AIG, which said the age waiver would be "used sparingly," also announced that Bernard Aidinoff, chairman of the board's Nominating and Corporate Governance Committee, said he does not intend to stand for election at the company's next annual meeting. Mr. Aidinoff, 76, has served as an AIG director since 1984.
A company spokesman said there is no mandatory retirement age for AIG non-board executives.
AIG's board also adopted a majority voting guideline, requiring that director nominees in uncontested elections who receive a greater number of votes "withheld" than "for" election must tender their resignations for consideration by the Nominating and Corporate Governance Committee. The committee will recommend to the board the action to be taken with respect to such resignations.
The guideline also requires AIG to disclose publicly each such resignation and the related action taken by the board.

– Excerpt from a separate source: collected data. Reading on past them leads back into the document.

Relaxed surfaces of TiMg2O3 (P31m)

Miller indices refer to the conventional cell with roughly a = 5.1 Å, c = 7.5 Å. A slab's termination, or an adsorbate's site, needn't be the most stable one. Unless it was free, the lattice is the bulk crystal's, which may come from another functional.

A (11-22) slab (30 Mg, 45 O and 15 Ti atoms, net moment 1.3 μB), relaxed in r2SCAN with the first 18 atoms held:
90
Lattice="8.7997 0 0 0.0214 9.1554 0 0 0 23.3441" pbc="T T F"
Ti 8.76 3.706 11.61
O 1.481 5.355 11.629
O 7.348 5.354 11.628
O 4.429 5.455 11.571
Mg 0.021 6.845 11.643
Mg 0.005 0.647 11.716
Mg 2.935 0.669 11.704
Mg 5.872 0.665 11.698
O 1.481 2.169 11.723
Ti 3.093 3.802 11.749
Ti 5.78 3.751 11.677
Mg 5.899 6.842 11.664
Mg 2.946 6.853 11.654
O 1.496 8.334 11.681
O 4.428 8.334 11.682
O 7.348 8.329 11.675
O 4.41 2.09 11.754
O 7.33 2.103 11.773
O 7.334 2.59 7.225
O 1.465 2.587 7.263
O 4.419 2.582 7.263
Mg 2.944 4.041 7.394
Mg 5.879 4.054 7.379
Mg 8.808 4.057 7.368
O 1.488 5.528 7.399
O 4.411 5.53 7.402
O 7.345 5.544 7.383
Mg 0.024 7.033 7.48
Mg 2.948 7.032 7.477
Mg 5.884 7.043 7.474
O 1.485 8.521 7.518
O 4.426 8.539 7.516
O 7.354 8.548 7.513
Ti 2.935 1.052 7.655
Ti 5.897 1.075 7.676
Ti 8.784 1.064 7.661
Ti 1.415 2.275 9.444
O 0.009 3.981 9.449
Ti 4.432 2.286 9.46
Ti 7.358 2.286 9.456
O 2.944 3.912 9.526
O 5.879 3.964 9.492
Mg 1.488 5.412 9.529
Mg 4.418 5.433 9.507
Mg 7.344 5.43 9.507
O 5.893 6.912 9.55
O 0.018 6.902 9.563
O 2.947 6.905 9.555
Mg 1.49 8.382 9.592
Mg 4.422 8.381 9.602
Mg 7.356 8.383 9.598
O 0.007 0.657 9.711
O 2.931 0.695 9.694
O 5.869 0.672 9.695
O 0.024 6.838 13.659
O 2.961 6.85 13.659
O 5.891 6.833 13.667
O 0.011 0.609 13.799
O 2.935 0.615 13.798
O 5.876 0.609 13.808
Mg 1.474 2.103 13.836
Mg 7.344 2.099 13.841
O 0.017 3.584 13.849
Mg 1.495 8.288 13.766
Mg 4.427 8.289 13.763
Mg 7.357 8.289 13.765
Mg 4.414 2.08 13.861
O 2.947 3.551 13.894
O 5.89 3.586 13.86
Ti 1.497 5.244 13.929
Ti 4.407 5.226 13.892
Ti 7.371 5.254 13.946
Ti 0.018 6.451 15.703
Ti 2.924 6.46 15.704
Ti 5.928 6.455 15.708
O 1.493 8.14 15.847
O 4.423 8.149 15.835
Mg 0.011 0.486 15.881
Mg 2.943 0.483 15.88
Mg 5.872 0.479 15.885
O 7.367 8.135 15.854
O 1.477 1.983 15.962
O 4.416 1.99 15.968
O 7.346 1.984 15.955
Mg 0.017 3.465 15.981
Mg 2.95 3.469 15.984
Mg 5.886 3.473 15.981
O 1.477 4.925 16.122
O 4.423 4.943 16.088
O 7.365 4.923 16.141

A (11-23) slab (36 Mg, 54 O and 18 Ti atoms, net moment 0.6 μB), relaxed in r2SCAN with the first 42 atoms held:
108
Lattice="8.7997 0 0 -4.3736 10.7726 0 0 0 25.2545" pbc="T T F"
O -2.902 10.421 10.667
O 0.027 10.351 10.713
O 2.947 10.367 10.729
Mg -1.449 8.948 10.943
Mg 1.489 8.942 10.938
Mg 4.422 8.928 10.959
O -2.909 7.481 11.212
O 0.023 7.482 11.213
O 2.943 7.475 11.208
Mg -1.459 6.024 11.476
Mg 1.494 6.015 11.487
Mg 4.416 6.014 11.466
O 2.944 4.548 11.744
O 5.876 4.55 11.745
O 0.024 4.636 11.669
Ti 4.355 2.929 12.049
Ti 1.375 2.987 12.106
Ti 7.488 3.051 12.167
O 0.005 1.373 12.507
O 2.925 1.389 12.523
O 5.876 1.443 12.461
Mg -2.906 10.737 12.732
Mg 2.956 10.742 12.737
Mg 0.027 10.722 12.753
O -1.452 9.27 13.001
O 1.496 9.275 13.006
O 4.428 9.276 13.007
Mg -2.901 7.81 13.281
Mg 0.021 7.808 13.26
Mg 2.946 7.818 13.27
O -1.451 6.343 13.537
O 1.481 6.345 13.539
O 4.429 6.431 13.463
Ti -0.04 4.724 13.843
Ti 5.78 4.781 13.9
Ti 3.093 4.845 13.96
O 1.481 3.238 14.255
O 4.41 3.167 14.301
O 7.33 3.183 14.317
Mg 0.005 1.744 14.547
Mg 2.935 1.764 14.53
Mg 5.872 1.759 14.525
Mg -1.455 5.133 7.216
Mg 1.476 5.136 7.215
Mg 4.413 5.135 7.222
O 0.01 3.74 7.606
O 2.939 3.748 7.596
O 5.88 3.746 7.596
Mg 1.476 2.332 7.843
Mg 4.407 2.337 7.825
O 2.943 0.907 7.942
Mg 7.338 2.331 7.85
O 0.01 0.906 7.996
O 5.865 0.906 7.968
Ti -2.88 10.296 8.658
Ti 0.027 10.305 8.665
Ti 2.948 10.291 8.675
O -1.45 8.705 8.9
O 1.483 8.695 8.904
O 4.427 8.702 8.919
Mg -2.918 7.223 9.042
Mg 0.02 7.224 9.049
Mg 2.951 7.225 9.044
O -1.46 5.689 9.348
O 1.488 5.687 9.342
O 4.415 5.684 9.364
Mg 0.009 4.225 9.627
Mg 2.942 4.221 9.627
Mg 5.885 4.208 9.642
O 4.41 2.752 9.909
O 1.479 2.727 9.972
O 7.336 2.72 9.962
Ti -0.021 1.107 10.184
Ti 2.984 1.104 10.165
Ti 5.838 1.089 10.167
O 1.476 0.313 14.798
O 4.4 0.302 14.793
O 7.329 0.322 14.782
Mg -1.443 9.629 15.044
Mg 1.486 9.653 15.046
Mg 4.441 9.655 15.041
O 2.967 8.226 15.249
O -2.936 8.173 15.29
O 0.064 8.162 15.292
Ti 1.657 6.508 15.72
Ti 4.315 6.495 15.665
O 0.037 5.04 15.98
O 5.898 5.034 15.995
Ti -1.45 6.722 15.964
O 2.948 4.918 16.118
Mg -1.446 3.611 16.315
Mg 1.467 3.563 16.332
Mg 4.423 3.554 16.361
O 0.009 2.133 16.625
O 2.936 2.091 16.631
O 5.876 2.132 16.645
Mg 1.457 0.657 16.863
Mg 4.418 0.668 16.855
Mg 7.334 0.671 16.853
O -1.431 9.963 17.125
O 1.509 9.97 17.087
O 4.402 9.98 17.071
Ti 2.981 8.324 17.252
Ti -2.773 8.305 17.367
Ti -0.104 8.352 17.353
O 4.44 7.248 17.643
O 1.476 7.258 17.6
O -1.407 7.314 18.199

A (11-21) slab (30 Mg, 45 O and 15 Ti atoms), relaxed in r2SCAN with the first 33 atoms held:
90
Lattice="8.7997 0 0 -4.3833 8.0294 0 0 0 26.7314" pbc="T T F"
O 4.41 0.517 11.425
O 7.33 0.524 11.447
O 1.481 0.601 11.416
Ti -0.04 2.115 11.711
Ti 5.78 2.14 11.788
Ti 3.093 2.171 11.87
O 4.429 3.811 12.134
O -1.451 3.699 12.161
O 1.481 3.7 12.163
Mg 0.021 5.134 12.568
Mg 2.946 5.139 12.581
Mg 5.899 5.126 12.587
O -1.452 6.557 12.989
O 1.496 6.56 12.996
O 4.428 6.561 12.997
Mg -2.906 7.991 13.404
Mg 0.027 7.968 13.416
Mg 2.956 7.993 13.41
O 0.015 1.321 13.832
O 5.886 1.405 13.822
O 2.935 1.328 13.853
Ti 4.365 2.919 14.118
Ti 1.385 2.944 14.195
Ti -1.302 2.975 14.277
O 0.034 4.615 14.54
O 2.953 4.503 14.568
O 5.885 4.504 14.57
Mg -1.449 5.943 14.988
Mg 1.504 5.93 14.994
Mg 4.426 5.938 14.975
O -2.899 7.364 15.403
O 0.033 7.365 15.404
O 2.953 7.361 15.396
O 1.488 2.227 7.524
Mg 5.871 3.635 7.721
Mg 0.051 3.583 7.765
Mg 2.914 3.582 7.758
O -1.439 4.986 8.135
O 4.392 4.987 8.149
O 1.484 4.993 8.161
Mg -2.915 6.406 8.581
Mg 0.01 6.394 8.592
Mg 2.942 6.4 8.589
O -1.437 7.825 9.015
O 4.413 7.815 9.005
O 1.453 7.754 9.057
Ti 1.455 1.34 9.158
Ti 7.172 1.341 9.431
Ti 4.544 1.341 9.534
O -0.009 2.899 9.723
O 2.976 2.85 9.759
O 5.872 3.015 9.769
Mg -1.453 4.344 10.158
Mg 1.486 4.303 10.163
Mg 4.412 4.359 10.156
O 0.014 5.728 10.592
O 2.946 5.738 10.584
O -2.909 5.778 10.575
Mg 1.492 7.142 11.01
Mg -1.463 7.194 10.985
Mg 4.429 7.184 10.988
Mg 0.007 0.708 15.836
Mg 2.959 0.747 15.832
Mg 5.87 0.727 15.833
O 7.327 2.1 16.203
O 1.503 2.244 16.188
O 4.414 2.229 16.197
Ti -0.087 3.712 16.527
Ti 5.988 3.764 16.637
Ti 3.004 3.779 16.734
O 1.5 5.282 16.945
O 4.401 5.341 16.923
O -1.42 5.41 16.927
Mg -2.906 6.799 17.502
Mg 0.028 6.796 17.605
Mg 2.965 6.799 17.631
O 0.024 0.18 17.819
O 2.944 0.201 17.804
O 5.882 0.179 17.834
Mg 1.486 1.538 18.243
Mg 4.426 1.541 18.235
Mg 7.358 1.547 18.228
O 0.049 2.921 18.642
O 5.886 2.927 18.656
Ti -1.44 4.448 18.685
O 2.959 2.87 18.753
Ti 4.368 4.432 18.769
Ti 1.578 4.467 18.787
O 0.006 5.577 19.206
O 2.991 5.615 19.355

AIG Chairman Frank G. Zarb praised Mr. Aidinoff's long service, and said the board's new measures are part of a continuing enhancement of corporate governance at AIG.
Other recently adopted measures include a guideline that at least two-thirds of the board should be independent under the New York Stock Exchange listing standards.
The board also approved a change in AIG bylaws so that the role of chairman and CEO are separate, and so the chairman is selected from the independent directors.
"AIG is taking continuing steps to strengthen corporate governance, increase transparency and improve disclosure," said Martin J. Sullivan, AIG president and CEO. "We have made improvements in the processes, guidelines and bylaws governing our company, elected distinguished additional members to our board, provided increased information in our financial statements, and have been working to build a constructive dialogue with our regulators."
Among the regulators the company is in talks with are New York Attorney General Eliot Spitzer, who has sued the company for fraud, and the SEC.
The AIG announcement concerning Mr. Sutton said he served the SEC as chief accountant from 1995 to his retirement in 1998, and that he has served as a special, full-time consultant to the Financial Accounting Standards Board.